Page excerpt section start

PdfPig
PdfPig copied to clipboard
Invalid ColorSpace token encountered in page resource dictionary: <ColorSpace, /DeviceRGB>
Hi, I'm using the latest version of PdfPig on NuGet (0.1.10).
Reading data from a PDF (that I cannot attach due to sensitive data) I get this exception using both GetPages() and GetPage(Int32 pageNumber) methods:
UglyToad.PdfPig.Core.PdfDocumentFormatException HResult=0x80131500 Message=Invalid ColorSpace token encountered in page resource dictionary: <ColorSpace, /DeviceRGB>. Source=UglyToad.PdfPig StackTrace: at UglyToad.PdfPig.Content.ResourceStore.LoadResourceDictionary(DictionaryToken resourceDictionary) at UglyToad.PdfPig.Content.BasePageFactory1.Create(Int32 number, DictionaryToken dictionary, PageTreeMembers pageTreeMembers, NamedDestinations namedDestinations)
at UglyToad.PdfPig.Content.Pages.GetPage[TPage](IPageFactory1 pageFactory, Int32 pageNumber, NamedDestinations namedDestinations, ParsingOptions parsingOptions) at UglyToad.PdfPig.PdfDocument.GetPage(Int32 pageNumber)
@tronci can you try with the latest prerelease version of PdfPig and confirm you still have the problem?
If yes, can you locally add your pdf to the tests to debug and find out which token type is you color space token? Exception comes from here https://github.com/UglyToad/PdfPig/blob/89abf6de546c674e6751c2480fc93fd29f5cd13f/src/UglyToad.PdfPig/Content/ResourceStore.cs#L124
@BobLd I still have the problem with latest git version.
The token type is {<ColorSpace, /DeviceRGB>}
Exception is generated elaborating this line https://github.com/UglyToad/PdfPig/blob/89abf6de546c674e6751c2480fc93fd29f5cd13f/src/UglyToad.PdfPig/Content/ResourceStore.cs#L106
@tronci can you add the following if case in the ResourceStore class and confirm you are able to parse the document? Also available in https://github.com/BobLd/PdfPig/blob/6d0df7f4daae4107422000faa1ec5880cae57f03/src/UglyToad.PdfPig/Content/ResourceStore.cs#L122C1-L134C25
I'm expecting your token to be a DictionaryToken.
else if (parsingOptions.UseLenientParsing && DirectObjectFinder.TryGet(nameColorSpacePair.Value, scanner, out DictionaryToken? dict) &&
dict.TryGet(NameToken.ColorSpace, scanner, out DictionaryToken? csDict))
{
// See issue #1061
foreach (var nameCsPair in csDict.Data)
{
if (DirectObjectFinder.TryGet(nameCsPair.Value, scanner, out NameToken? csName))
{
namedColorSpaces[NameToken.Create(nameCsPair.Key)] = new ResourceColorSpace(csName);
}
}
}
Hi, I cannot parse the document parsingOptions.UseLenientParsing is False DirectObjectFinder.TryGet(nameColorSpacePair.Value, scanner, out DictionaryToken? dict) is True dict.TryGet(NameToken.ColorSpace, scanner, out DictionaryToken? csDict) is False
dict.TryGet is False because {/DeviceRGB} in line 25 of PdfExtensions.cs is not a IndirectReferenceToken
@tronci can you try with the following change, same if case (also available here https://github.com/BobLd/PdfPig/blob/0d1009906691224d93c5b6887d44e86100112458/src/UglyToad.PdfPig/Content/ResourceStore.cs#L122C1-L128C22):
else if (parsingOptions.UseLenientParsing &&
DirectObjectFinder.TryGet(nameColorSpacePair.Value, scanner, out DictionaryToken? dict) &&
dict.TryGet(NameToken.ColorSpace, scanner, out NameToken? csName))

Page excerpt section end

▶ [Assignment]:
According to the PdfPig thread, which version of PdfPig on NuGet was in use when the exception was first reported?

Information provided section start

Simulation summary

r2SCAN+rVV10 run on F8 O2 V2 Zn1 (P-1) finished: absolute value of eQV_zz/h at the vanadium nucleus = 3.37 MHz, highest ν_NQR(V) = 0.680 MHz, EFG tensor eigenvalue V_zz for O = -2.10 ×10²¹ V/m², quadrupole asymmetry parameter for oxygen = 0.34, absolute value of eQV_zz/h at the oxygen nucleus = 1.30 MHz, highest ν_NQR(O) = 0.381 MHz
r²SCAN run on Au1 Pd6 Sb1 (P4/mmm) finished: Pd 4d projected DOS at the Fermi level (states/eV per Pd atom) = 0.68, Au 5d projected DOS at the Fermi level (states/eV per Au atom) = 0.20, Sb 5s projected DOS at the Fermi level (states/eV per Sb atom) = 0.14, Sb 5p projected DOS at the Fermi level (states/eV per Sb atom) = 0.28
r2SCAN+rVV10 run on Bi1 Ca3 P1 (Pnma) finished: single-crystal elastic constant C44 = 21.2 GPa, single-crystal elastic constant C55 = 26.6 GPa, single-crystal elastic constant C66 = 26.1 GPa
r²SCAN run on O4 Pu1 Zn1 (Pnc2) finished: closest Pu–O contact distance = 1.86 angstrom, closest Zn–O contact distance = 1.96 angstrom
r²SCAN run on C1 Fe2 Si2 Sr2 (C2/m) finished: volume per atom = 18.8 Å^3/atom
r²SCAN run on LaMg5Ru2 (P42/ncm), 99Ru Mössbauer spectrum finished: ruthenium isomer shift referenced to metallic ruthenium = -0.38 mm/s, Mössbauer quadrupole coupling of ruthenium = 0.88 mm/s, EFG tensor eigenvalue V_zz for Ru = 11.4 ×10²¹ V/m², quadrupole asymmetry parameter for ruthenium = 0.72
r²SCAN run on Ni9 S2 Sn2 (I-4m2) finished: average Bader volume of Ni = 11.6 Å³, average Bader volume of Sn = 14.9 Å³, average Bader volume of S = 16.9 Å³
r²SCAN run on Ge4 Mg1 Ni15 (P4/mmm) finished: volume per atom = 11.2 Å^3/atom
r²SCAN run on Cu5 La1 P3 (Cmcm) finished: average Bader volume of La = 21.2 Å³, average Bader volume of Cu = 11.7 Å³, average Bader volume of P = 18.3 Å³
HSE run on SrW8O24 (I-42m) finished: calculated band gap with SOC = 0.00 eV
HSE run on C12H15N3O4 (P1) finished: calculated energy band gap = 3.82 eV
r2SCAN+U run on Cr2 Mn1 Mo1 O8 (Cmmm) finished: volume per atom = 10.0 Å^3/atom
r2SCAN+rVV10 run on Br6 In1 K2 Tl3 (C2/m) finished: formation energy from the elements = -1.23 eV atom⁻¹
r2SCAN+U run on F12 In1 Ni3 Rb2 (R-3m) finished: average Bader volume of Rb = 29.8 Å³, average Bader volume of Ni = 8.0 Å³, average Bader volume of In = 11.2 Å³, average Bader volume of F = 14.8 Å³
r²SCAN run on Ge2 Mg1 Rh1 Sr1 (I-4m2) finished: closest Mg–Ge contact distance = 2.59 angstrom, closest Rh–Ge contact distance = 2.59 angstrom, closest Sr–Ge contact distance = 3.29 angstrom
r²SCAN run on As4 Rh4 Y3 (Immm) finished: imaginary part of the interband dielectric function at 3 eV = 14, imaginary part of the interband dielectric function at 5 eV = 8.5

Information provided section end

▶ [Solution to this problem]:
0.1.10